So for 3a) I found the angles of each of the sides by subtracting 180 (D is 55 on the first triangle, and 45 degrees on the second). Then I found "f" (the side opposite angle F) by using the Sine law, and I got 18cm. Then I used the sine law to find the length of the dashed line and I got 8.6cm. Then with this, I used the sine law again to calculate x. In the end, I got 12.2 cm. However, the answer in the textbook is 15cm. What did I do wrong?

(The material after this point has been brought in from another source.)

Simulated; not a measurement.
{"formula": "C14H18Cl2N6O6Pd", "space_group": "P-1", "property": "orbital make-up of the electronic states", "method": {"name": "r²SCAN+rVV10, with Löwdin's projections of the states", "program": "our DFT code", "known_error": "In our tests on 61 crystals, our DFT code and VASP agreed within 0.05 eV on a centre and 1 point on a share nine times in ten, but another choice of orbitals often changes a share by 10 to 60% of itself, and typically moves a centre by 0.1 eV, or by 0.3 for an early metal's d and 0.7 for a metal's p."}, "notes": ["Our DFT code projects the states on free atoms' orbitals, made orthogonal by Löwdin's method, and our own script averages over energy, so counts and shares are approximate.", "A shell's centre is the mean energy of the middle 80% of its filled states, over all its element's atoms, and its marks are the means around their 10% and 90% points. Its count includes its share of the bonds, so a formally empty shell has one too.", "Energies are from the valence-band top, and states are counted down to −12 eV. A shell may have gaps between its marks, so its centre is a mean and needn't be a level. Weight in a distant band can pull a mark far out, and the centre too.", "The shares of the highest filled and the lowest empty state are means over any states that are degenerate with them. Those within 0.3 eV can differ, since a flatter band nearby can outweigh that state.", "The rest of the states lies in shells that aren't named, such as most elements' outer s, or in no orbital, as between the atoms. Most metals' empty p shells aren't projected on, so their neighbours' counts and shares take in part of that weight.", "The remaining notes are on the crystal's structure and ground state.", "In a crystal of molecules, the gap in r²SCAN+rVV10 was typically 35 to 45% narrower than by G₀W₀ in our tests."], "caution": "Some of these results are doubtful; see the notes after them.", "structure": {"cell": {"a": 7.319, "b": 8.07, "c": 8.921, "alpha": 75.43, "beta": 76.16, "gamma": 70.9}, "sites": [["Pd", "1a", 0, 0, 0], ["C", "2i", 0.0673, 0.4239, 0.311], ["C", "2i", 0.0835, 0.1407, 0.6515], ["C", "2i", 0.2069, 0.7741, 0.4253], ["C", "2i", 0.2281, 0.8374, 0.2664], ["C", "2i", 0.2952, 0.1203, 0.6395], ["C", "2i", 0.3613, 0.526, 0.8499], ["C", "2i", 0.4145, 0.9499, 0.7138], ["O", "2i", 0.0784, 0.2375, 0.3737], ["O", "2i", 0.3642, 0.2418, 0.5634], ["O", "2i", 0.4555, 0.6654, 0.818], ["N", "2i", 0.0122, 0.7867, 0.4727], ["N", "2i", 0.0486, 0.8912, 0.2212], ["N", "2i", 0.3362, 0.8208, 0.7528], ["H", "2i", 0.0842, 0.4937, 0.6669], ["H", "2i", 0.118, 0.4284, 0.1856], ["H", "2i", 0.1643, 0.4628, 0.3625], ["H", "2i", 0.2067, 0.5766, 0.8987], ["H", "2i", 0.3089, 0.7292, 0.5061], ["H", "2i", 0.3585, 0.8501, 0.183], ["H", "2i", 0.3776, 0.4779, 0.7421], ["H", "2i", 0.4371, 0.4194, 0.9347], ["H", "2i", 0.4369, 0.0647, 0.2725], ["Cl", "2i", 0.188, 0.1881, 0.981]], "relaxed_in": "r²SCAN+rVV10", "starting_structure": "a measured one from the Crystallography Open Database"}, "values": {"filled_shells": {"Pd 4d": {"electrons_per_atom": 8.7, "centre_eV": -1.53, "lower_mark_eV": -4.7, "upper_mark_eV": -0.1}, "C 2p": {"electrons_per_atom": 2.7, "centre_eV": -5.7, "lower_mark_eV": -10.0, "upper_mark_eV": -1.3}, "O 2p": {"electrons_per_atom": 4.2, "centre_eV": -4.38, "lower_mark_eV": -8.2, "upper_mark_eV": -1.2}, "N 2p": {"electrons_per_atom": 3.1, "centre_eV": -5.42, "lower_mark_eV": -9.9, "upper_mark_eV": -1.6}, "H 1s": {"electrons_per_atom": 0.7, "centre_eV": -6.03, "lower_mark_eV": -10.4, "upper_mark_eV": -2.9}, "Cl 3p": {"electrons_per_atom": 5.5, "centre_eV": -1.75, "lower_mark_eV": -3.7, "upper_mark_eV": -0.3}}, "shares_within_0.3_eV_of_the_valence_band_top_percent": {"Pd 4d": 58, "Cl 3p": 26, "C 2p": 4, "N 2p": 3, "O 2p": 2, "H 1s": 1, "the rest": 6}, "shares_within_0.3_eV_of_the_conduction_band_bottom_percent": {"C 2p": 34, "N 2p": 28, "O 2p": 27, "Cl 3p": 3, "Pd 4d": 3, "H 1s": 1, "the rest": 3}, "shares_of_the_highest_filled_state_percent": {"Pd 4d": 51, "Cl 3p": 42, "N 2p": 2, "O 2p": 1, "C 2p": 1, "the rest": 2}, "shares_of_the_lowest_empty_state_percent": {"C 2p": 36, "O 2p": 30, "N 2p": 29, "H 1s": 2, "Cl 3p": 1, "the rest": 3}}, "ground_state": {"method": "r²SCAN+rVV10", "program": "our DFT code", "energy_above_hull_meV_per_atom": 443, "magnetic_order": "none"}, "notes_on_the_results": {"notes": ["What a shell has below the lowest energy that is counted, as in the 2s bands of N, O and F, is left out, so its count can be short. That limit may run through a band here, so the marks and centres of H 1s may depend on it.", "The remaining notes are on the crystal's structure and ground state.", "Its volume ends 7% smaller than in the measured structure from which it began. The calculation leaves out thermal and zero-point expansion."]}, "run_times": {"this_property": ["Our DFT code, r²SCAN+rVV10 single point with density of states (47 atoms, 48 k-points, 448-point k-mesh for the density of states): 96 s on 16 vCPUs (AMD EPYC)."]}}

For 3b, I did something similar. I found that the smaller triangle is isosceles, so the angles are: D is 70 degrees, B is 40 degrees and the one that isn't labelled is also 70 degrees. On the bigger triangle, angle B is 63 degrees. Then I used the sine law to calculate the horizontal line from B. I got 21.9cm. Then I used the sine law again to calculate x, which I found to be 48.2. However, the textbook says that x = 37.9cm. What did I do wrong?

Thanks!

 

[MarkFL]

For 3a) I get:

$$x=\frac{15\sqrt{2}\sin\left(35^{\circ}\right)}{\sin\left(55^{\circ}\right)}\text{ cm}\approx15\text{ cm}$$

For 3b) I get:

$$x=\frac{15\sin\left(70^{\circ}\right)}{\sin\left(27^{\circ}\right)\sin\left(55^{\circ}\right)}\text{ cm}\approx38\text{cm}$$

Your textbook is correct. I am unsure what you've done...you say you applied the sine law, but how you applied it I am not sure.

 

[eleventhxhour]

For 3a) I get:

$$x=\frac{15\sqrt{2}\sin\left(35^{\circ}\right)}{\sin\left(55^{\circ}\right)}\text{ cm}\approx15\text{ cm}$$

For 3b) I get:

$$x=\frac{15\sin\left(70^{\circ}\right)}{\sin\left(27^{\circ}\right)\sin\left(55^{\circ}\right)}\text{ cm}\approx38\text{cm}$$

Your textbook is correct. I am unsure what you've done...you say you applied the sine law, but how you applied it I am not sure.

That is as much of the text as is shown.